German politicians who failed in previous attempts to have courts derail European Union policy filed lawsuits at the country’s top court challenging the European Central Bank’s 1.1 trillion-euro ($1.2 trillion) asset-purchase program.
Three suits were filed over the last six months, according to Michael Allmendinger, a spokesman for the Federal Constitutional Court in Karlsruhe. Bernd Lucke, the head of political party ALFA, brought a case in September. Ex-lawmaker Peter Gauweiler said in an e-mailed statement that he also filed a complaint last month.

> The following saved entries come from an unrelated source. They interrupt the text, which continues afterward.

## In0.3125Al0.375Ga0.3125N/In0.0625Al0.6875Ga0.25N heterostructure, (0001) orientation, at the in-plane lattice constant of AlN
ML-HSE06 with spin–orbit coupling results
remark: this method failed a lab check
hole barrier from the first layer into the second: 0.62 eV

## In0.3125Al0.25Ga0.4375As0.25P0.75/In0.5Ga0.5As heterostructure, (001) orientation, at the in-plane lattice constant of GaAs
ML-HSE06 with spin–orbit coupling results
remark: this method failed a lab check
hole barrier from the first layer into the second: -0.62 eV

## Si/AlAs0.75Sb0.25 on Si0.59375Ge0.40625(001)
ML-HSE06 with spin–orbit coupling results
remark: this method failed a lab check
hole barrier from the first layer into the second: -0.26 eV

## CdS0.75Te0.25/GaAs on In0.375Ga0.625As(001)
ML-HSE06 with spin–orbit coupling results
remark: this method failed a lab check
hole barrier from the first layer into the second: -0.69 eV

## In0.1875Al0.8125Sb/In0.625Ga0.375As heterostructure, (001) orientation, at the in-plane lattice constant of InAs
ML-HSE06 with spin–orbit coupling results
remark: this method failed a lab check
hole barrier from the first layer into the second: 0.24 eV

## Si0.1875Ge0.8125/Si0.46875Ge0.53125 heterostructure, (001) orientation, at the in-plane lattice constant of AlAs
ML-HSE06 with spin–orbit coupling results
remark: this method failed a lab check
hole barrier from the first layer into the second: 0.18 eV

## Si0.09375Ge0.90625/Si0.65625Ge0.34375 heterostructure, (001) orientation, at the in-plane lattice constant of Ge
ML-HSE06 with spin–orbit coupling results
remark: this method failed a lab check
hole barrier from the first layer into the second: 0.30 eV

## GaAs0.5Sb0.5/In0.25Al0.75As heterostructure, (110) orientation, at the in-plane lattice constant of InP
ML-HSE06 with spin–orbit coupling results
remark: this method failed a lab check
hole barrier from the first layer into the second: 0.73 eV

## Zn0.1875Mg0.8125Te/Zn0.1875Cd0.8125Te on Cd0.5625Mg0.4375Te(001)
ML-HSE06 with spin–orbit coupling results
remark: this method failed a lab check
hole barrier from the first layer into the second: -0.53 eV

## Al0.5625Ga0.4375As0.75P0.25/Si0.03125Ge0.96875 heterostructure, (110) orientation, at the in-plane lattice constant of GaAs
ML-HSE06 with spin–orbit coupling results
remark: this method failed a lab check
hole barrier from the first layer into the second: -1.04 eV

## In0.1875Al0.125Ga0.6875As/GaP heterostructure, (001) orientation, at the in-plane lattice constant of AlSb
ML-HSE06 with spin–orbit coupling results
remark: this method failed a lab check
hole barrier from the first layer into the second: 0.06 eV

## Cd0.3125Mg0.6875Te/Cd0.3125Mg0.6875S0.1875Te0.8125 on ZnTe(001)
ML-HSE06 with spin–orbit coupling results
remark: this method failed a lab check
hole barrier from the first layer into the second: 0.13 eV

## CdS0.75Te0.25/GaAs heterostructure, (001) orientation, at the in-plane lattice constant of InP
ML-HSE06 with spin–orbit coupling results
remark: this method failed a lab check
hole barrier from the first layer into the second: -0.76 eV

## Al0.75Ga0.25Sb/In0.5625Ga0.4375As0.75Sb0.25 heterostructure, (110) orientation, at the in-plane lattice constant of GaSb
ML-HSE06 with spin–orbit coupling results
remark: this method failed a lab check
hole barrier from the first layer into the second: 0.05 eV

## AlSb/In0.1875Al0.8125As0.1875Sb0.8125 heterostructure, (001) orientation, at the in-plane lattice constant of AlAs0.375Sb0.625
ML-HSE06 with spin–orbit coupling results
remark: this method failed a lab check
hole barrier from the first layer into the second: 0.00 eV

## In0.1875Al0.625Ga0.1875As0.25Sb0.75/InAs0.9375Sb0.0625 heterostructure, (001) orientation, at the in-plane lattice constant of InP0.9375Sb0.0625
ML-HSE06 with spin–orbit coupling results
remark: this method failed a lab check
hole barrier from the first layer into the second: 0.23 eV

## InP0.875Sb0.125/In0.125Al0.75Ga0.125As heterostructure, (001) orientation, at the in-plane lattice constant of InAs
ML-HSE06 with spin–orbit coupling results
remark: this method failed a lab check
hole barrier from the first layer into the second: 0.01 eV

## GaAs0.4375P0.5625/Al0.5Ga0.5As heterostructure, (001) orientation, at the in-plane lattice constant of Al0.375Ga0.625P
ML-HSE06 with spin–orbit coupling results
remark: this method failed a lab check
hole barrier from the first layer into the second: -0.07 eV

## GaAs0.375Sb0.625/AlSb on In0.375Al0.625As(001)
ML-HSE06 with spin–orbit coupling results
remark: this method failed a lab check
hole barrier from the first layer into the second: 0.11 eV

## In0.1875Al0.8125P/Al0.625Ga0.375As heterostructure, (001) orientation, at the in-plane lattice constant of GaAs
ML-HSE06 with spin–orbit coupling results
remark: this method failed a lab check
hole barrier from the first layer into the second: -0.51 eV

## Si0.28125Ge0.71875/In0.625Al0.375P heterostructure, (001) orientation, at the in-plane lattice constant of Ge
ML-HSE06 with spin–orbit coupling results
remark: this method failed a lab check
hole barrier from the first layer into the second: 0.95 eV

## Al0.75Ga0.25P/In0.625Ga0.375As heterostructure, (001) orientation, at the in-plane lattice constant of InP
ML-HSE06 with spin–orbit coupling results
remark: this method failed a lab check
hole barrier from the first layer into the second: -0.49 eV

## In0.375Al0.375Ga0.25As0.8125P0.1875/In0.5Al0.5As0.875Sb0.125 heterostructure, (001) orientation, at the in-plane lattice constant of GaAs
ML-HSE06 with spin–orbit coupling results
remark: this method failed a lab check
hole barrier from the first layer into the second: -0.31 eV

## Si0.09375Ge0.90625/GaAs0.4375P0.4375Sb0.125 heterostructure, (001) orientation, at the in-plane lattice constant of GaAs
ML-HSE06 with spin–orbit coupling results
remark: this method failed a lab check
hole barrier from the first layer into the second: 0.48 eV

“With its euphemistically so-called Quantitative Easing policy, the ECB is seeking to inflame inflation by printing huge amounts of money,” said Gauweiler, who was behind a case that resulted in a ruling from the EU’s top court earlier this year. “This program is economic policy and first and foremost serves private banks from which the ECB purchases problematic loans. It is turning itself into the bad bank of Europe.”

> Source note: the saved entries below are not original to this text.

I4/mcm TlInTe2(110) on Pbcn AlTaO4(010) was studied in ML-r2SCAN+rVV10 with HSE06 band edges, where its valence band offset (TlInTe2 relative to AlTaO4) equals 2.85 eV.
a film of Fm-3m LiI (100) on Pn-3m SiC2N4 (100) was studied in ML-r2SCAN+rVV10 with HSE06 band edges, where its valence band offset (LiI relative to SiC2N4) equals 1.15 eV.
a film of P4/mmm K2PtCl4 (100) on Fd-3m Y2Ti2O7 (110) was studied in ML-r2SCAN+rVV10 with HSE06 band edges, where its valence band offset (K2PtCl4 relative to Y2Ti2O7) equals 1.19 eV.
Within ML-r2SCAN+rVV10 with HSE06 band edges, a film of P2_1/c TlAsS2 (001) on R-3m RbHoO2 (10-11) (remark: 4f levels left out) is found to have a valence band offset (TlAsS2 relative to RbHoO2) of 1.23 eV.
a film of Pnma SrCaSi (100) on R-3m KPrO2 (0001) was studied in ML-r2SCAN+rVV10 with HSE06 band edges (remark: 4f levels left out), where its valence band offset (SrCaSi relative to KPrO2) equals 3.57 eV.
Within ML-r2SCAN+rVV10 with HSE06 band edges, a film of P6_3/mmc SrCuAs (10-10) on P6_3/mmc WSe2 (0001) is found to have a valence band offset (SrCuAs relative to WSe2) of 1.28 eV.
Within ML-r2SCAN+rVV10 with HSE06 band edges, a film of Fd-3m ZnRh2O4 (110) on Fdd2 Ba3P4 (100) is found to have a valence band offset (ZnRh2O4 relative to Ba3P4) of -1.14 eV.
Cmcm CaSO4(100) on P-3m1 SrZn2P2(0001) was studied in ML-r2SCAN+rVV10 with HSE06 band edges, where its valence band offset (CaSO4 relative to SrZn2P2) equals -4.34 eV.
a film of Fd-3m C (110) on C2/m Ga2O3 (100) was studied in ML-r2SCAN+rVV10 with HSE06 band edges, where its valence band offset (C relative to Ga2O3) equals 1.98 eV.
a film of P4_2/mnm TiO2 (100) on Pm-3m KZnF3 (100) was studied in ML-r2SCAN+rVV10 with HSE06 band edges, where its valence band offset (TiO2 relative to KZnF3) equals 1.34 eV.
Within ML-r2SCAN+rVV10 with HSE06 band edges, I4/mmm Sr3Ti2O7(001) on Cmc21 Si2N2O(100), fit 4 is found to have a valence band offset (Sr3Ti2O7 relative to Si2N2O) of 2.87 eV.
a film of Fm-3m SrF2 (111) on Pm-3m Mg3NF3 (100) was studied in ML-r2SCAN+rVV10 with HSE06 band edges, where its valence band offset (SrF2 relative to Mg3NF3) equals -4.08 eV.
Within ML-r2SCAN+rVV10 with HSE06 band edges, R-3m CdCN2(01-12) on Fd-3m MgAl2O4(100) is found to have a valence band offset (CdCN2 relative to MgAl2O4) of 2.20 eV.
a film of Cmc2_1 BaZnF4 (110) on F-43m GaSb (110) was studied in ML-r2SCAN+rVV10 with HSE06 band edges, where its valence band offset (BaZnF4 relative to GaSb) equals -4.90 eV.
a film of Cmcm YBO3 (100) on P4_2/nmc ZrO2 (100), lattice match 3 was studied in ML-r2SCAN+rVV10 with HSE06 band edges, where its valence band offset (YBO3 relative to ZrO2) equals -0.12 eV.
a film of I4_1/amd NbBO4 (110) on I-42d CuInSe2 (110) was studied in ML-r2SCAN+rVV10 with HSE06 band edges, where its valence band offset (NbBO4 relative to CuInSe2) equals -3.22 eV.
Within ML-r2SCAN+rVV10 with HSE06 band edges, a film of P4_2/mnm ZnF2 (100) on I4/mmm Ca4As2O (001) is found to have a valence band offset (ZnF2 relative to Ca4As2O) of -4.55 eV.
Within ML-r2SCAN+rVV10 with HSE06 band edges, a film of Pmc2_1 AlInN2 (100) [wurtzite (11-20)] on F-43m InAs (100) is found to have a valence band offset (AlInN2 relative to InAs) of -1.17 eV.
Within ML-r2SCAN+rVV10 with HSE06 band edges, I41/a CaZnF4(112) on P63mc GaN(0001)A is found to have a valence band offset (CaZnF4 relative to GaN) of -3.16 eV.
Within ML-r2SCAN+rVV10 with HSE06 band edges, Fm-3m MgSe(100) on I4/mcm CsN3(101), fit 2 is found to have a valence band offset (MgSe relative to CsN3) of 1.96 eV.
Fm-3m KCl(100) on P63/mmc CuAlO2(10-10) was studied in ML-r2SCAN+rVV10 with HSE06 band edges, where its valence band offset (KCl relative to CuAlO2) equals -1.87 eV.
Within ML-r2SCAN+rVV10 with HSE06 band edges, a film of I4/m Ba2CaWO6 (101) on Cmcm InVO4 (011) is found to have a valence band offset (Ba2CaWO6 relative to InVO4) of 2.01 eV.
Within ML-r2SCAN+rVV10 with HSE06 band edges, a film of R-3m SrCN2 (01-12) on C2/m MnPS3 (001) is found to have a valence band offset (SrCN2 relative to MnPS3) of 1.50 eV.
R-3c LaAlO3(01-12) on F-43m NbFeSb(110), fit 2 was studied in ML-r2SCAN+rVV10 with HSE06 band edges, where its valence band offset (LaAlO3 relative to NbFeSb) equals -2.60 eV.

Nine months into the bond-buying program, the main goal of spurring inflation toward the ECB’s goal of close to but below 2 percent remains elusive with price increases still largely absent from the 19-nation euro region. With the economy at risk of cooling amid weaker growth in China and a slowdown in global trade, ECB President Mario Draghi has held out the prospect of more stimulus next month, when new consumer-price and growth forecasts will be published.